» **Aim of the exercise**: In one or two sentences, explain how, in the text on the invasion of Ukraine, several others broke "the professional etiquette" and what was all that those who made the room uncomfortable accomplished.

==== Text shown ====

(786 Words)
A truly reckless and horrifying year has come to pass. Today marks one year since the renewed invasion of Ukraine, which started in 2014 with the annexation of Crimea. Hundreds of thousands of lives have needlessly been lost on both sides; their lives, with all the promises that each offered to the world, have been extinguished. Dozens of cities have been reduced to rubble. Countless human rights violations have occurred, such as torture and rape. As the rest of the world is metaphorically entrenched in a prolonged senseless war, thousands in Ukraine are sleeping in hardened trenches as their nation’s frozen soil continues to prove its worth.
Sitting quietly as I watched several others break the professional etiquette by speaking about the conflict as we all took a brief recess in the meeting; all that was accomplished by those who decided to make the room terribly uncomfortable was that they revealed the modicum of knowledge they had in the matter.

==== Supplied material ====

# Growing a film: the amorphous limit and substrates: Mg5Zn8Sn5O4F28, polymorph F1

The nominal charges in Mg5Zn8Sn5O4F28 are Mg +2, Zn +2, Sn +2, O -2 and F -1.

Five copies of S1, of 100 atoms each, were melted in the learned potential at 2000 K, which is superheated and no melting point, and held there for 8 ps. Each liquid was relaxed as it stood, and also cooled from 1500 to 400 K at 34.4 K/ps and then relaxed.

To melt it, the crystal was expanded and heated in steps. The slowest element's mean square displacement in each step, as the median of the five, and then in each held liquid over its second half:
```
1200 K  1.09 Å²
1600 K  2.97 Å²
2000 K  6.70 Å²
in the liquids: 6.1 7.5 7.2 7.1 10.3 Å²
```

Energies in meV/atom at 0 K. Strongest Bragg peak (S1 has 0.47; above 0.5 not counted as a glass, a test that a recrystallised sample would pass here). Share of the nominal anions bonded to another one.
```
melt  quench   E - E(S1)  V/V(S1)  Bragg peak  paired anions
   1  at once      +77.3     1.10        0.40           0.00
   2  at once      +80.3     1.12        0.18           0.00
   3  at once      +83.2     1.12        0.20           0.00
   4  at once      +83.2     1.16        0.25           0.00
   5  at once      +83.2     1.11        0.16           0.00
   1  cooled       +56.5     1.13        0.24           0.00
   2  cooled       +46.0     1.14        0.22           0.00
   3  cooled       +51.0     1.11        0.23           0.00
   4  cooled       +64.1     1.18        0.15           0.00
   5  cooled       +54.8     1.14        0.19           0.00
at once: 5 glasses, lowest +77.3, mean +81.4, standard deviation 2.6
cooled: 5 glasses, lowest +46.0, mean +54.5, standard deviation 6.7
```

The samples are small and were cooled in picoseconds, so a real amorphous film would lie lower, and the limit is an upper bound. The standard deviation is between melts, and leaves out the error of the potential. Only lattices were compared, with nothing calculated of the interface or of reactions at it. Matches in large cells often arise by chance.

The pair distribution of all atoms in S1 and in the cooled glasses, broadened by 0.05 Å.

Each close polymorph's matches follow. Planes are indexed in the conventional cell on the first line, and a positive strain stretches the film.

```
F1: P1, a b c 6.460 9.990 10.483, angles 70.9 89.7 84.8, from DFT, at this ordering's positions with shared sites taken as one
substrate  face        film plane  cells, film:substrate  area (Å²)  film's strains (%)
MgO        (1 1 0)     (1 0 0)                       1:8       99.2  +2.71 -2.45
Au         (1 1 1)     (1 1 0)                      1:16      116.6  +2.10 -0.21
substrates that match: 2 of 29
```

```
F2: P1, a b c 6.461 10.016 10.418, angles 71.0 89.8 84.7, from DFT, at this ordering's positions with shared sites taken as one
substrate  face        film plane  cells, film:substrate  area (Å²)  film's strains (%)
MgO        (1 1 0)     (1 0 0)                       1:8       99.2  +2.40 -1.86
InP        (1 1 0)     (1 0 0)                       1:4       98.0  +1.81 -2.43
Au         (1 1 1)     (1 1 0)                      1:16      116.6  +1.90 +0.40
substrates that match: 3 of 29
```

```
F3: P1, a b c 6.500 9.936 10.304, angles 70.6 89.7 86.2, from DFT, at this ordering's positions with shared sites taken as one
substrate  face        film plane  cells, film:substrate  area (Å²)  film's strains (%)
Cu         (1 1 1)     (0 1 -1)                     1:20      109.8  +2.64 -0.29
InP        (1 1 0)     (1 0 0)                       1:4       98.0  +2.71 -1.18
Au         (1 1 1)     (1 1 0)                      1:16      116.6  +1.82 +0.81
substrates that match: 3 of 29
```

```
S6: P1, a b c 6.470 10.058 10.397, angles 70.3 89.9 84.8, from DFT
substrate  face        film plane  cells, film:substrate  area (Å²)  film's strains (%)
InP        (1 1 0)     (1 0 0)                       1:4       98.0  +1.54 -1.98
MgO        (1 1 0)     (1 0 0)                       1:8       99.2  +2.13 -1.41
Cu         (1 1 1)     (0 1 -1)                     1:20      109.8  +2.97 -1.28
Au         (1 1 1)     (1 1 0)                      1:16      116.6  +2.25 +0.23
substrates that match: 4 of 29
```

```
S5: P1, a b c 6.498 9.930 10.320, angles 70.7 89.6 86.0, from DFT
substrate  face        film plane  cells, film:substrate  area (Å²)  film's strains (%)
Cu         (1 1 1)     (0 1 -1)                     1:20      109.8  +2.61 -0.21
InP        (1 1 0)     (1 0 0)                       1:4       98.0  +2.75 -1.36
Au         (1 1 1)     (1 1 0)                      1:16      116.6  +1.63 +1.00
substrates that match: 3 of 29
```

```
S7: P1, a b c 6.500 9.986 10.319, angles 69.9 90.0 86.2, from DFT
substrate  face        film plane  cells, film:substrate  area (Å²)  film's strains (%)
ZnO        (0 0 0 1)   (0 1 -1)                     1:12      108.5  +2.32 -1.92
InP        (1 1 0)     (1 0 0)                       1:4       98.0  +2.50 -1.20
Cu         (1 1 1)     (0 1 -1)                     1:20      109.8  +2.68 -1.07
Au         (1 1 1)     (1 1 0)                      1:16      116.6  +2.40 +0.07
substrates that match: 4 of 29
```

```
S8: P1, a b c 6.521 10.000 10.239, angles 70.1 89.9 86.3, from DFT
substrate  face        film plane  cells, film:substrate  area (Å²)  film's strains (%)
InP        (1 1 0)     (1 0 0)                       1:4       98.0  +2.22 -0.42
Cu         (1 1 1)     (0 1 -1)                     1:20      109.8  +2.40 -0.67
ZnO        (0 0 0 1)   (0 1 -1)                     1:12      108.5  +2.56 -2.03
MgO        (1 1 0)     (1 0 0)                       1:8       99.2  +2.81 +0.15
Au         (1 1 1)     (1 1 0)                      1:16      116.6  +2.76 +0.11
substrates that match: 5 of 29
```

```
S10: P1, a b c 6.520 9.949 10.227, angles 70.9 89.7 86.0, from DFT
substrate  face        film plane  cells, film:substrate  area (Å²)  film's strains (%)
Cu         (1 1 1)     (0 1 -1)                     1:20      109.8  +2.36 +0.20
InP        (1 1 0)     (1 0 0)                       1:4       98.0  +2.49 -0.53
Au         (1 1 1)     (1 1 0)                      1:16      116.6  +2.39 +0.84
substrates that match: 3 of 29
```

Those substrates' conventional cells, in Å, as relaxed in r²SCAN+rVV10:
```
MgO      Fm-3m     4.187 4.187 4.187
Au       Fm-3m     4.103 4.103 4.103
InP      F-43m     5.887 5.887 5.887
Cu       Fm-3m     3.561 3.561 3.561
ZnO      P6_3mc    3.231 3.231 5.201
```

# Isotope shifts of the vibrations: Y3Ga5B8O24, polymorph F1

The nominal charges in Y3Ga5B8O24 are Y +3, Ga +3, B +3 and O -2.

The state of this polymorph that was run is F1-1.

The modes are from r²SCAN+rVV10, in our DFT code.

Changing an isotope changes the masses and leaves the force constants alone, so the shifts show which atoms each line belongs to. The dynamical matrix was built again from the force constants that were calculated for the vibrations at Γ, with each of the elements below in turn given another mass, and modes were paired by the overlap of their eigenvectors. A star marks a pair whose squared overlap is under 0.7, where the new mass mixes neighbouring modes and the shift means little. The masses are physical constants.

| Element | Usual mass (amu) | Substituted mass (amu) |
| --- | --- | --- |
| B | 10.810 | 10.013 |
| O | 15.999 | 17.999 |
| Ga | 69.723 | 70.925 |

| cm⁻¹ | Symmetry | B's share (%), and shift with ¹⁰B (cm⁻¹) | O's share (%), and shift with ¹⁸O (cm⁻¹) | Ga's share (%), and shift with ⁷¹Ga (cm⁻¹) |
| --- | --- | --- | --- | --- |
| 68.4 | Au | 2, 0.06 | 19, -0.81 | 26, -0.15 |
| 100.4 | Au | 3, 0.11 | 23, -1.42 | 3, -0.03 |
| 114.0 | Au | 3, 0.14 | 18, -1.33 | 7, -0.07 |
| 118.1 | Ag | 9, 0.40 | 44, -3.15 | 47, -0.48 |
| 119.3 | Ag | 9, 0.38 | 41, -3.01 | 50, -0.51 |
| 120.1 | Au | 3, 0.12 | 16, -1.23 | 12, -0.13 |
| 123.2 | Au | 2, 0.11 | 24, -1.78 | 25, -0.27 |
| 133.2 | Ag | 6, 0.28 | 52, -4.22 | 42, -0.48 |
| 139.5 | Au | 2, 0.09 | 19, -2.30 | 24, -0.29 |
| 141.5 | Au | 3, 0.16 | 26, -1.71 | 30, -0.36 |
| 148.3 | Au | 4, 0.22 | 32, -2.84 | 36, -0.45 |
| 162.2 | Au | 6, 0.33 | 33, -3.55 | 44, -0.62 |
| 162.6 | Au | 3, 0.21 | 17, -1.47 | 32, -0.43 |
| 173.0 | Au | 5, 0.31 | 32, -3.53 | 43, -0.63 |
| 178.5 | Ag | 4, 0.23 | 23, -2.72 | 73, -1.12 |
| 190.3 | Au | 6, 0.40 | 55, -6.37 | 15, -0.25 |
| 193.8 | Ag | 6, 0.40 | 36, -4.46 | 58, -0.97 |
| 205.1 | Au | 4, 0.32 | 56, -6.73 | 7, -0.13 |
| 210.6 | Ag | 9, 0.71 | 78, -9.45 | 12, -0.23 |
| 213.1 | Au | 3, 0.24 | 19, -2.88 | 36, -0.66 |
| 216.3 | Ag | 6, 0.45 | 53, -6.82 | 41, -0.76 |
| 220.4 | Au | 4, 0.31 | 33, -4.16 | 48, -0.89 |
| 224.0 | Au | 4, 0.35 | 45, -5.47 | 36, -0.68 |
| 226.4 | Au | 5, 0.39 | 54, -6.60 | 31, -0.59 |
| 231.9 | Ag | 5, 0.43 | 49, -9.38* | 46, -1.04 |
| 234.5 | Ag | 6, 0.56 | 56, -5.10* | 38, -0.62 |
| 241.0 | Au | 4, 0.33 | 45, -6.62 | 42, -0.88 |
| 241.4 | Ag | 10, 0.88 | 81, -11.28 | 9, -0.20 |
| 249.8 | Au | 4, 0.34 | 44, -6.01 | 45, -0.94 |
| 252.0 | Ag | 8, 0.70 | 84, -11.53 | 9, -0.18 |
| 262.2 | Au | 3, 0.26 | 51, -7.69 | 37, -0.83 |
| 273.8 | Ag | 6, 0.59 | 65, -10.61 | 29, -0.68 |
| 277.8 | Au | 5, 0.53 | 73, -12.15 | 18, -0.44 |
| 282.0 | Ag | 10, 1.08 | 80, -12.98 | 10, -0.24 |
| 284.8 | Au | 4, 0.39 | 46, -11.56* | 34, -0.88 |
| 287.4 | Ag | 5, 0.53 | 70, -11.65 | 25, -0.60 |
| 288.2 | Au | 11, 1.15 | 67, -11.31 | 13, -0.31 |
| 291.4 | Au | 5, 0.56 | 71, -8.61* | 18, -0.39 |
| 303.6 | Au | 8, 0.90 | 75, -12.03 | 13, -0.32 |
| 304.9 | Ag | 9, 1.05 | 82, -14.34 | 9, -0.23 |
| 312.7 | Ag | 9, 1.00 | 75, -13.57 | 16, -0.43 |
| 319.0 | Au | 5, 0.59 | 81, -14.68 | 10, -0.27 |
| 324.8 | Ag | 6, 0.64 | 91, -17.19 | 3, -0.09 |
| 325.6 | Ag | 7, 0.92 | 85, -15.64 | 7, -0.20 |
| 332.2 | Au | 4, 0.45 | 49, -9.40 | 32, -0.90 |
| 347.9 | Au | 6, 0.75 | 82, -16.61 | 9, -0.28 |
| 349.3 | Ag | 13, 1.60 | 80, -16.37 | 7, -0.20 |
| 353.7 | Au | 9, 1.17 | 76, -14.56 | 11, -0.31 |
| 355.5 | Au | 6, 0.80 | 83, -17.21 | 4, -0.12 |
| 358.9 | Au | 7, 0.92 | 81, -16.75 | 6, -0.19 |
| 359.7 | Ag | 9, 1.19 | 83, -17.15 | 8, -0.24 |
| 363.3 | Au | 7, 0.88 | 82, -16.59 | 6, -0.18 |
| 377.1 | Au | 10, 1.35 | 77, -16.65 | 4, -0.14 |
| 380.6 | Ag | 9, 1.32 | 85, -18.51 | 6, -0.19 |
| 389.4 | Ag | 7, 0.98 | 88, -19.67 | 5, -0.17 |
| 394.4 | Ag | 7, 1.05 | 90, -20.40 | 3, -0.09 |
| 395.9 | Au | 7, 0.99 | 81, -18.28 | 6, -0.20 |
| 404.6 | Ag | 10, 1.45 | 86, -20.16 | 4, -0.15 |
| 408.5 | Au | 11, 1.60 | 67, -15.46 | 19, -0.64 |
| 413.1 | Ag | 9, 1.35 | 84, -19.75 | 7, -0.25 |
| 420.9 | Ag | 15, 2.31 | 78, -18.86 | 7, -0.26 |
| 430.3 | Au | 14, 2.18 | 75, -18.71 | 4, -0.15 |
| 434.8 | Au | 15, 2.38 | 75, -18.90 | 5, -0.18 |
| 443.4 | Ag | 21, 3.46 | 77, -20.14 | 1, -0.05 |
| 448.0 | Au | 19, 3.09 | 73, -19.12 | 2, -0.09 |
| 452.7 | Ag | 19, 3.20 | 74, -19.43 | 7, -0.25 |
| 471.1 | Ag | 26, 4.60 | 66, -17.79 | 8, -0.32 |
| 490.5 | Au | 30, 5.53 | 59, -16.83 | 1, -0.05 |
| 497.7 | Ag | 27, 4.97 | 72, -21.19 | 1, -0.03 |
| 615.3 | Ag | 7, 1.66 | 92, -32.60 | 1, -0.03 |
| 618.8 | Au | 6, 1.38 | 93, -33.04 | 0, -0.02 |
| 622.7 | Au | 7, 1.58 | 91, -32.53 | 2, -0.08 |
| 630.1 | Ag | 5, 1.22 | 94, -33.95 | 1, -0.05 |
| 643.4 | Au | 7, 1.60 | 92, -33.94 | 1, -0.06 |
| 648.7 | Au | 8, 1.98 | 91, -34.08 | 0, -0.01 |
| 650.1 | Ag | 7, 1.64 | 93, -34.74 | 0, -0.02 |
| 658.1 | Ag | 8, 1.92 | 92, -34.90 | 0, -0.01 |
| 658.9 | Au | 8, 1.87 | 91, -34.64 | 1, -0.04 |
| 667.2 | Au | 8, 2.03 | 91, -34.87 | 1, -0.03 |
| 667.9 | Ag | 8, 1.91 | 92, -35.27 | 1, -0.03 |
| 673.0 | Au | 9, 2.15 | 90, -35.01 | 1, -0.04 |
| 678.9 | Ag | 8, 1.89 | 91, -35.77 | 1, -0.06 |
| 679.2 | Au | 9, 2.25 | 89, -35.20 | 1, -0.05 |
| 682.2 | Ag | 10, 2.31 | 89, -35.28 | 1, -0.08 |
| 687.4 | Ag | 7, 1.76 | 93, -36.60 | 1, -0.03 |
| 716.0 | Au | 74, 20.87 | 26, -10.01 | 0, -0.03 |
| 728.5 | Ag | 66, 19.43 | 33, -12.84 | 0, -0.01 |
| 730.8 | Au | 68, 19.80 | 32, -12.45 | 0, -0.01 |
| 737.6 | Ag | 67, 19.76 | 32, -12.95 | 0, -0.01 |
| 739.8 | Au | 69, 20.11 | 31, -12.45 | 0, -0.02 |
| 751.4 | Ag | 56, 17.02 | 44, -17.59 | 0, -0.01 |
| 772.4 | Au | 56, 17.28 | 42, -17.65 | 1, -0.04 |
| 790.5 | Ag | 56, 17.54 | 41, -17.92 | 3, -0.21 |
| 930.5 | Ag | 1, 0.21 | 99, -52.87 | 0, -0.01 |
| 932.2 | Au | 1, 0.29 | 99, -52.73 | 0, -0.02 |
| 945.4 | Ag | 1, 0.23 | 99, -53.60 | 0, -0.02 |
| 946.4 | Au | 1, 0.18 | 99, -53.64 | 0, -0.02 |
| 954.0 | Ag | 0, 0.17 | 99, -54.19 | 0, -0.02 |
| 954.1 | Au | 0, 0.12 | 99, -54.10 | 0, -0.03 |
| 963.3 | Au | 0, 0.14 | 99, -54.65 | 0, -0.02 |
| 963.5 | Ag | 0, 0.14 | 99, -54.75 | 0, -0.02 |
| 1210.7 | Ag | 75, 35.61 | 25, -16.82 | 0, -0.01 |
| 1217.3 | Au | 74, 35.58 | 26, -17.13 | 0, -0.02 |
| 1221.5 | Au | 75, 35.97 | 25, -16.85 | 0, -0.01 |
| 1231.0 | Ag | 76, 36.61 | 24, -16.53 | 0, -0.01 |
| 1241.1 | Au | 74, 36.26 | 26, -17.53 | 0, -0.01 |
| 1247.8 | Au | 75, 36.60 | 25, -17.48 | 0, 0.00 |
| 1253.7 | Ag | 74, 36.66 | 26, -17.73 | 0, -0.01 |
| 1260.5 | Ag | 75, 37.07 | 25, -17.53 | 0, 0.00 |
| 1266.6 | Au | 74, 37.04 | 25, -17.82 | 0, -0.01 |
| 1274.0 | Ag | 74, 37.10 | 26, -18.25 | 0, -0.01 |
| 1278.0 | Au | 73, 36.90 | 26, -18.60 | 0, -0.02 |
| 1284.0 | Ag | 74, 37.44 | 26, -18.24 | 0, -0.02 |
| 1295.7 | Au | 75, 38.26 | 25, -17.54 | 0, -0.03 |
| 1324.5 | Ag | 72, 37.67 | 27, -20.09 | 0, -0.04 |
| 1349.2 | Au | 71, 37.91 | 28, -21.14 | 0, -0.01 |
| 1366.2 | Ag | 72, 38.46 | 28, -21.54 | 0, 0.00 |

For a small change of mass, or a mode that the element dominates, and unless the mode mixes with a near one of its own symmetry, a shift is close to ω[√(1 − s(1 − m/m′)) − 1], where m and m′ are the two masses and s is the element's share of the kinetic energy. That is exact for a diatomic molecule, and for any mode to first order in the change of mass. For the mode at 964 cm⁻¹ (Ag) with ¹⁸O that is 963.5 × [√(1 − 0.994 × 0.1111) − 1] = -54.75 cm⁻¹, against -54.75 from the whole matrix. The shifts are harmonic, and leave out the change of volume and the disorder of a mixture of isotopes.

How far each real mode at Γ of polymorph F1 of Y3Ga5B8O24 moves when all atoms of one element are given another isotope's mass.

====

» **Problem solution**: They broke it by speaking about the conflict during a brief recess in the meeting. All that those who made the room terribly uncomfortable accomplished was to reveal the modicum of knowledge they had in the matter.